▶ Required action
Beneath this line is the data. Output exactly the lines from the line with "A: The magnetic moment is 0.41 μ_B/atom." to the line with "Answer: atomic volume 31.0 A^3/atom", both ends included, and nothing more.
........
Task: estimate the r2SCAN result for Li2HfF6 [P-31m] (at 9 GPa).
Answer: calculated band-gap energy 8.38 eV

Measurements on Ba2MgWO6 (Fm-3m) find a bulk modulus of 137 GPa (powder, high-pressure equation of state).
Q: What does PET-OMAD-S+D3(BJ) (machine-learned potential) give for double perovskite barium magnesium tungstate?
A: The bulk modulus K is 139 GPa.

Q: What does MS2 give for trigonal BaYCu2Ga2 [P-3m1, trigonal]?
A: The average DOS within approximately ±0.2 eV of the Fermi level is 0.696 states/eV per atom.

Q: What does HSE06+D3(BJ) give for trigonal NbW3S5Te3 [P3m1, trigonal] ((0001)-plane biaxial strain: +3%)?
A: The calculated band-gap energy is 0.00 eV.

Q: What does PBEsol give for CrTi2Te4 [C2/m] (spins parallel)?
A: The magnetic moment is 0.41 μ_B/atom.

Q: What does EAM (force field) give for tetragonal NiAu4 [I4/mmm, tetragonal]?
A: The atomic volume is 15.8 A^3/atom.

Q: What does HSE06 give for trigonal CuLi2IrH6 [P-3m1, trigonal]?
A: The formation energy is -0.37 eV per atom.

Q: What does PET-MAD-S 1.6 (machine-learned potential) give for MgPd5Ga2 [I4/mmm]?
A: The modulus of rigidity (Hill average) is 51.81 GPa, the Hill-averaged Young's modulus is 137.4 GPa, the single-crystal elastic constant C11 is 194.5 GPa, the single-crystal elastic constant C12 is 98.07 GPa, the single-crystal elastic constant C13 is 109.7 GPa and the single-crystal elastic constant C33 is 160.5 GPa.

Q: What does PET-OMAD-S (machine-learned potential) give for Ta8Li [I4/mmm]?
A: The atomic volume is 17.1 A^3/atom.

Task: estimate the AM05 result for orthorhombic SrCa2Sn4 [Immm, orthorhombic].
Answer: atomic volume 31.0 A^3/atom

Task: estimate the r²SCAN+rVV10 result for tetragonal Ni9ZnSb2 [P4/mmm, tetragonal].
Answer: average DOS within approximately ±0.4 eV of the Fermi level 0.583 states/eV per atom, near-EF spin polarization -18.81 % and largest on-site spin moment 0.530 μ_B

Q: What does LDA give for A15 Ta3Au [Pm-3n] (-2% biaxial strain in the (111) plane)?
A: The average DOS within approximately ±0.2 eV of the Fermi level is 1.391 states/eV per atom.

DFT results

LDA on r²SCAN+rVV10 geometries gives a free-standing (101) film of 8 cation layers cut from polar orthorhombic (Pca21) Hf0.5Zr0.5O2 (polar axis c, Hf and Zr in alternate planes, with 3 H2O taken up on each face per 37 Å² cell) (remark: not checked against measurements; it may have no barrier to the lower form; sensitive to the arrangement of H; only metastable) a vacuum level difference between the polar faces (positive minus negative) of -2.66 eV.
LDA on r²SCAN+rVV10 geometries predicts that a substrate-free HfO2 film with a thickness of 8 cation layers, cut parallel to the (111) plane of the polar Pca21 crystal (P ∥ c, 4 H2O(ads) per face and 1 H⁺ transferred (+ face → − face) per 45 Å² cell) (remark: not checked against measurements; some molecules are loosely bound and turn easily; sensitive to the arrangement of H) has a vacuum level difference between the polar faces (positive minus negative) of 1.09 eV.
r²SCAN+rVV10 predicts that a free-standing (101) film of 8 cation layers cut from polar orthorhombic (Pca21) ZrO2 (polar axis c, with 1 × (Cl⁻ added on the positive face and H⁺ added on the negative face) per 37 Å² cell) (remark: not checked against measurements; sensitive to the arrangement of H) has a vacuum level difference between the polar faces (positive minus negative) of 1.14 eV and an ionisation energy change ΔIE from the bare film (bulk band-edge reference, two-face average) of -0.07 eV.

Simulation summary

Crystal & Symmetry & Functional & Calculated band gap [eV] & observed \\
\hline
NaBiS₂ (sodium bismuth sulfide) & C2/m & PBEsol & 1.36 & NaBiS2 (alloy, Fm-3m): band gap = 1.4 eV (nanostructure, optical absorption) \\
........
▶ Solution to this task
A: The magnetic moment is 0.41 μ_B/atom.

Q: What does EAM (force field) give for tetragonal NiAu4 [I4/mmm, tetragonal]?
A: The atomic volume is 15.8 A^3/atom.

Q: What does HSE06 give for trigonal CuLi2IrH6 [P-3m1, trigonal]?
A: The formation energy is -0.37 eV per atom.

Q: What does PET-MAD-S 1.6 (machine-learned potential) give for MgPd5Ga2 [I4/mmm]?
A: The modulus of rigidity (Hill average) is 51.81 GPa, the Hill-averaged Young's modulus is 137.4 GPa, the single-crystal elastic constant C11 is 194.5 GPa, the single-crystal elastic constant C12 is 98.07 GPa, the single-crystal elastic constant C13 is 109.7 GPa and the single-crystal elastic constant C33 is 160.5 GPa.

Q: What does PET-OMAD-S (machine-learned potential) give for Ta8Li [I4/mmm]?
A: The atomic volume is 17.1 A^3/atom.

Task: estimate the AM05 result for orthorhombic SrCa2Sn4 [Immm, orthorhombic].
Answer: atomic volume 31.0 A^3/atom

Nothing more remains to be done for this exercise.